The tribunal denounced Joan and threatened torture if she did not recant her heresy, but Joan stood fast. In March she even told her English accusers that within seven years they would suffer a defeat much worse than Orleans, and this also came true when Henry VI lost the battle for Paris in November 1437. On May 22 Joan was again urged to recant, and when she did not, the authorities erected a stake in St. Ouen cemetery. Admonished and sentenced before a large crowd, Joan’s courage failed, and she signed a retraction agreeing that her voices were lies and that she would wear only women’s clothing. She was led back to prison, ostensibly with female guards. But whether the jailers took her clothes, leaving her only men’s apparel, or whether she despaired of her voices’ rejection, Joan resumed wearing men’s clothes, a clear violation of her retraction, and declared the truth of her voices.
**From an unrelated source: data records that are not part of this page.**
Calculated properties

DFT-r2SCAN run on Ca3AsBrCl2 (P4/mmm, no. 123), cell parameters taken from Ca3SbBrCl2 finished: static permittivity = 15.4
GAM run on Be4CsP3 (P4/mmm, no. 123) (remark: doubtful) finished: static permittivity = 14.7
DFT-PBEsol run on Zn4MgSe2Te3 (R3m, no. 160) (remark: doubtful) finished: static permittivity = 10.9
DFT-PBEsol run on TlHF2 (R-3m, no. 166), -0.5% [0001] uniaxial strain finished: static permittivity = 14.4
DFT-r2SCAN run on TlKI2 (R3m, no. 160) finished: static permittivity = 9.3
DFT-r2SCAN run on SiO2 (C2221, no. 20), +1.5% [001] uniaxial strain finished: static permittivity = 3.8; vs experiment: unstrained SiO2 (amorphous): static permittivity = 3.9 (298 K)
r2SCAN+D3(BJ) run on SnCdMgS3 (P3m1, no. 156) finished: static permittivity = 52.4
DFT-PBEsol run on ZnLi2GeS2Se2 (C2, no. 5) finished: static permittivity = 8.5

| Crystal | Symmetry | observed | Theory | Remark | Result |
|---|---|---|---|---|---|
| MnTi2VO8 | Cm, monoclinic | - | GGA-PBE | - | formation energy -2.50 eV atom⁻¹ |
| EuMgPb | Pnma, orthorhombic | - | HSE | - | computed electronic band gap 0.00 eV |
| MgAu3Ga2 | P-3m1 | - | GGA-PBE | - | formation energy -0.29 eV atom⁻¹ |
| K2AgFeBr6 | P21/c | - | r²SCAN+rVV10 | - | V/N 28.4 Å3/atom |
| Ti3Ta2Al15 | I4/mmm | - | GGA-PBE | - | G 95 GPa; modulus of elasticity 225 GPa |
| Zr6Ir16Si7 | Fm-3m, cubic | - | r²SCAN | - | magnetic moment 0.00 Bohr magnetons per atom |
| Ca2La2Cu4O9 | C2/m, monoclinic | - | r²SCAN+rVV10 | - | formation energy -2.24 eV atom⁻¹ |
| CrB-type HfPt | - | - | GGA-PBE | - | magnetic moment 0.00 Bohr magnetons per atom |
| Cs4Mn2F11 | I4mm, tetragonal | - | r²SCAN+U | the magnetic order is undecided | magnetic moment 0.41 Bohr magnetons per atom |
| alpha-Na2MgPb | - | - | r²SCAN+rVV10 | - | formation energy -0.24 eV atom⁻¹ |
| CaCo2O4 | Pm, monoclinic | - | r²SCAN+rVV10 | - | magnetic moment 0.00 Bohr magnetons per atom |
| NO2Br | Pnma | - | HSE06+D3 | - | formation energy -0.03 eV atom⁻¹ |
| CdSnO3 | Pnma, orthorhombic | band gap 3.0 eV (powder) | HSE | - | computed smallest valence-to-conduction band separation at the same k-point 2.57 eV |
| Ba2TiO3(TeO3) | R3m, rhombohedral | - | r²SCANh | - | V/N 15.1 Å3/atom |
| AgCuS | P4/nmm, tetragonal | AgCuS (stromeyerite, Cmcm): density 6.33 g/cm³ (calculated from X-ray cell) | r²SCAN | - | D_calc 7.07 g/cc; E_compound − E_competing phases 77 meV atom⁻¹; cohesive energy E_c 3.35 eV atom⁻¹; density of states at the Fermi level 0.05 per eV per atom |
| La3Re2N6 | I4/mmm, tetragonal | - | r²SCAN | - | incompressibility 206 GPa |
| Cs2TeO4 | P-3m1 | - | GGA-PBE | - | magnetic moment 0.00 Bohr magnetons per atom |
| BaLuCuSeS2 | Cmcm, orthorhombic | - | HSE | - | computed smallest valence-to-conduction band separation at the same k-point 2.16 eV; D_calc 6.00 g/cc |
| TaW7H | Pmm2, orthorhombic | - | r²SCAN | - | magnetic moment 0.00 Bohr magnetons per atom |
| GdBi2O4Cl | P4/mmm | - | GGA-PBE | - | D_calc 7.98 g/cc; E_compound − E_competing phases -64 meV atom⁻¹; cohesive energy E_c 4.83 eV atom⁻¹ |
| InMoF4 | I4_1md, tetragonal | - | a study of an altermagnet's splitting in HSE06 (with r²SCAN+U's k-mesh correction) | - | average altermagnetic spin splitting (HSE06) 0.089 eV |
| BaHfS3 | Pnma, orthorhombic | - | r²SCAN+rVV10 | - | V/N 24.4 Å3/atom |
| MgNb2N4 | I4_1md, tetragonal | - | r²SCAN | - | magnetic moment 0.00 Bohr magnetons per atom |
| Eu2PtN2 | I4/mmm, tetragonal | - | r²SCAN | - | V/N 16.4 Å3/atom |
| La2O2Cl | I4/mmm, tetragonal | - | r²SCAN+rVV10 | - | formation energy -3.36 eV atom⁻¹ |
| K2BaSiO4 | I4/mcm | - | r²SCAN | - | V/N 16.7 Å3/atom |
| Na4CuF6 | P-1, triclinic | - | r²SCAN | - | formation energy -2.63 eV atom⁻¹ |
| Cs3NiO2(TeO3) | P-1, triclinic | - | r²SCAN | - | D_calc 4.36 g/cc; E_compound − E_competing phases 31 meV atom⁻¹; cohesive energy E_c 3.78 eV atom⁻¹ |
| RbPbF3 | Pmmn, orthorhombic | - | HSE | - | computed electronic band gap 5.33 eV |
| Cs2MnCl4 | I4/mmm, tetragonal | Néel temperature 52 K (tetragonal) | r²SCAN+U+rVV10 fit to orders, Monte Carlo | - | Néel point from a spin-model fit to magnetic orders 41 K |
| NbSe2Cl2 | C2/m, monoclinic | - | r²SCAN+rVV10 | - | energy per unit area required to peel a layer from the bulk 14.9 meV/Å² |
| Ba2SrMoO6 | P21/c | - | r²SCAN | - | computed electronic band gap 2.63 eV |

She was condemned as a relapsed heretic on May 29 and sentenced to burn at the stake. The next morning at 8:00 A.M. Joan was led out to the stake in the marketplace of Rouen dressed in a long white garment and wearing a mitre cap that bore the words “Heretic, Relapsed, Apostate, Idolator.”

 

She asked for a cross to hold, standing on a pyre so high that the executioner could not administer the coup de grace to save her from pain. She called out “Jesus” until the end, and legend says her heart did not burn but was found whole in the ashes. An English soldier swore he saw a white bird rise out of the pyre. Afterward the authorities threw her ashes into the River Seine. Joan was 19 years old. In 1454, Joan’s mother and two brothers appealed to the Vatican to reopen the case, and Pope Callistus III appointed a commission to reexamine the episode. Popular opinion in France had swung back to veneration of Joan, and the pope’s appellate panel reversed and annulled the sentence on July 7, 1456 only 25 years too late. The question of whether Joan’s voices were divinely inspired or manifestations of modern schizophrenia was examined by the English psychical researcher Frederic W. H. Myers. Myers believed that the visions and voices came from Joan’s own subconscious, her “subliminal self.” Anthropologist Margaret A. Murray even speculated that Joan was indeed a witch. But author Andrew Lang asserted that Joan’s lack of hysteria, her steadfast belief in the truth of the voices and the absence of other miraculous events connected to the voices and visions proved their veracity. As C. S. Lewis once said, “If anything extraordinary seems to have happened, we can always say we have been the victims of an illusion.”